**Problem statement:**
In one to three sentences, explain why the committee described in the article on the Group and Prepaid Legal Services Committee asked the Board of Governors for approval to be disbanded.

Wisconsin
Lawyer
Vol. 81, No. 2, February
2008
Inside the Bar
Committee Dissolution
When a committee no longer serves its intended purpose, it can be
dissolved, and that's what happened to the Group and Prepaid Legal
Services Committee.
by
George C. Brown,
State Bar executive director
At the December 2007 meeting of the State Bar Board of Governors,
an action took place that almost never happens in an association. A
long-standing committee of the State
Bar requested approval from the Board to be disbanded. It did so because
it
realized that it no longer performed a function useful to Wisconsin
lawyers or the
public.
Back in the 1970s, a method of providing access to legal
services spread
from Europe to the United States and Wisconsin - group and prepaid legal
services plans. These plans emerged largely as an employee benefit in
unionized
workplaces, such as automobile factories. Because there was a concern
that some
of these new plans might not be well run, the Wisconsin Supreme Court
granted
the State Bar's request to require that these plans be nonprofit, that
they be
registered with the State Bar, and that lawyers report annually to the
Bar on
their work for such plans. At that time, most plans in this state were
being set
up and run by Wisconsin lawyers. The Group and Prepaid Legal Services
Committee
was formed to review these annual filings to ensure that the lawyers
registered
with the plan were properly licensed and that the plan providers were
operating
within the law.
As time passed, enthusiasm for these plans waned and although
the
committee continued to operate, its work became something of a routine
task. In the
early 1990s, Congress removed the pretax benefit that previously had
been granted
to such plans, and enthusiasm for the plans waned even further. And then
came
the Internet.
The development and expansion of the Internet created the
opportunity for
new business models and eliminated many companies that used traditional
methods
to provide information. Group and prepaid legal service plans were among
the
businesses that underwent significant change. Many of the plans
available to
the public were no longer just available through the workplace. The
Internet
and direct marketing provided inexpensive ways for plans to sign up new
members. For-profit plans began to be available both to lawyers as
providers and to
the public as potential clients. Many of these plans were headquartered
outside Wisconsin and were not aware of the old nonprofit and
registration
requirements. Wisconsin lawyers who served as providers to these plans
were unwittingly
violating the rules simply by being a provider. Concurrently, over these
same years, Wisconsin's consumer protection laws and their enforcement
through
both the Department of Justice and the Department of Agriculture, Trade,
and
Consumer Protection were steadily improving.
As it became increasingly aware of these various developments,
the
State Bar's Group and Prepaid Legal Services Committee struggled with
how to
respond. Should it more proactively try to enforce rules that gave it no
enforcement authority, actively search out these providers and educate
them, or should
it seek a change in the rules to accommodate the new reality of how
lawyers
and plans were operating? Finally, about a year ago, the committee
stepped back
from the details, looked at the situation from afar, reviewed the
current
consumer protection laws, and concluded that supreme
court rules governing the plans were now antiquated, that there were
sufficient consumer protection laws in place
to protect the public, and that the rules and the work of the committee
were
no longer needed, were redundant, and were an unnecessary burden to
lawyers and
the plan providers while delivering no additional benefit to the
consumer.

**Extracted information:**
Machine-learning estimates, not calculations

Task: estimate the surrogate r2SCAN+rVV10 result for KAs (001)/YPtSb (100).
Answer: work of separation (WoS) 0.92 J/m2

Q: What does surrogate r2SCAN+rVV10 give for P63/mmc Ti2AlC(0001) on P63mc BeO(0001)B (remark: this method failed a lab check: work of separation)?
A: The work of separation (WoS) is 2.85 J/m2.

Q: What does surrogate r2SCAN+rVV10 give for LaScO<sub>3</sub> (001)/KO (110)?
A: The work of separation (WoS) is 0.81 J/m2.

Q: What does surrogate r2SCAN+rVV10 give for P63/mmc La(0001) on Fm-3m KBr(110) (remark: this method failed a lab check: work of separation)?
A: The work of separation (WoS) is 0.5 J/m2.

Task: estimate the surrogate r2SCAN+rVV10 result for I4/mcm W5Si3(101) on I4/mcm W2B(211).
Answer: work of separation (WoS) 5.16 J/m2

Q: What does surrogate r2SCAN+rVV10 give for F-43m AlP(100) on P-3m1 CaCd2Sb2(0001)?
A: The work of separation (WoS) is 1.08 J/m2.

Task: estimate the surrogate r2SCAN+rVV10 result for Pnnm Ti2Se(100) on Im-3m V(100).
Answer: work of separation (WoS) 3.57 J/m2

Q: What does surrogate r2SCAN+rVV10 give for Fm-3m Ni(100) on F-43m GaAs(100) (remark: this method failed a lab check: work of separation)?
A: The work of separation (WoS) is 3.25 J/m2.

Rough figures, taken from calculations and perturbed at random.

Turning to Ca hopping between interstitial positions in magnesia (q = +2) (remark: r2SCAN's barrier changed by -0.37 eV from the smaller supercell to the larger, so it may not be converged in the cell's size; In r2SCAN a form with the displaced host atom further from the guest, or the host further rearranged, lies up to 0.2 eV below the lowest compact form), the approximate HSE06 hybrid DFT migration barrier for 3D percolation amounts to 1.98 eV.
Modelling AlAs on GaAs(001) with Cu incorporated interstitially at the interface (0.78×10¹⁴ per cm²) with approximate r2SCAN meta-GGA, one finds that the energy to transfer the dopant from the GaAs interior to the interface is about -0.2 eV.
Approximate r2SCAN meta-GGA predicts the energy to transfer the dopant from the Si$_{0.5}$Ge$_{0.5}$ interior to the interface for H as an interstitial at the interface of Si0.5Ge0.5 on Si(001) (0.84×10¹⁴ per cm²) (remark: the alloy is an ordered stand-in) to be about -0.16 eV.
For the N$_{\mathrm{O}}$–F$_{\mathrm{O}}$ center in anatase titania, the metastable (2+/3+) defect level below the bottom of the conduction band expected from approximate HSE06 hybrid DFT is about 0.5 eV.
For the N$_{\mathrm{O}}$–F$_{\mathrm{O}}$ center in zircon-type ZrSiO$_{4}$, we find the approximate r2SCAN meta-GGA (0/+) defect level above the top of the valence band to be 1.4 eV.

Estimated by a model fitted to DFT

Task: estimate the surrogate r2SCAN+rVV10 result for a film of TiSi$_2$(021) (Cmcm) on CsCl-type YAg(110).
Answer: W$_{sep}$ 2.81 J m⁻²

Q: What does surrogate r2SCAN+rVV10 give for a film of cubic V$_3$Si(110) on antifluorite K$_2$Te(110) (remark: this method failed a lab check: work of separation)?
A: The W$_{sep}$ is 0.95 J m⁻².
Machine-learning estimates, not calculations

Q: What does estimated HSE06 give for P on O's site next to Ta on Hf's site in ferroelectric orthorhombic HfO2?
A: The stabilization energy of the pair in P_O(+3) + Ta_Hf(+1) → P_O–Ta_Hf(+4) is -0.04 eV.

Q: What does ML-HSE06 give for one Al atom in place of a host Si atom directly beside the Sc-on-Si substitution in Si-I?
A: The binding energy (positive if they attract) (between neutral defects) is 1.22 eV.

Q: What does surrogate HSE06 give for Hf on Al's site next to interstitial Li in sapphire (Al2O3)?
A: The binding energy for E_F pinned at the valence band's top is -0.34 eV.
Surrogate-model predictions

- monoclinic HfO2, F_O-Te_O complex: estimated HSE06 energy gain upon F_O(+1) + Te_O(+4) → F_O–Te_O(+5) -0.42 eV
- β-Si3N4, La on Si's site next to Te on N's site: estimated HSE06 reaction energy gain for La_Si(0) + Te_N(+1) → La_Si–Te_N(+1) 1.52 eV
- C in Fd-3m, Cu_i-Mn_i complex: surrogate HSE06 (remark: shallow levels aren't counted) ε(+2/+1) − E_V 1.56 eV
- SnO2 in P42/mnm, interstitial Ti diffusion, rutile, charge +2: surrogate r2SCAN diffusion barrier 1.14 eV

**Reply:**
The committee realized that it no longer performed a function useful to Wisconsin lawyers or the public. It had concluded that the supreme court rules governing the plans were antiquated, that existing consumer protection laws were sufficient to protect the public, and that the rules and its own work were redundant and an unnecessary burden to lawyers and plan providers, with no additional benefit to the consumer.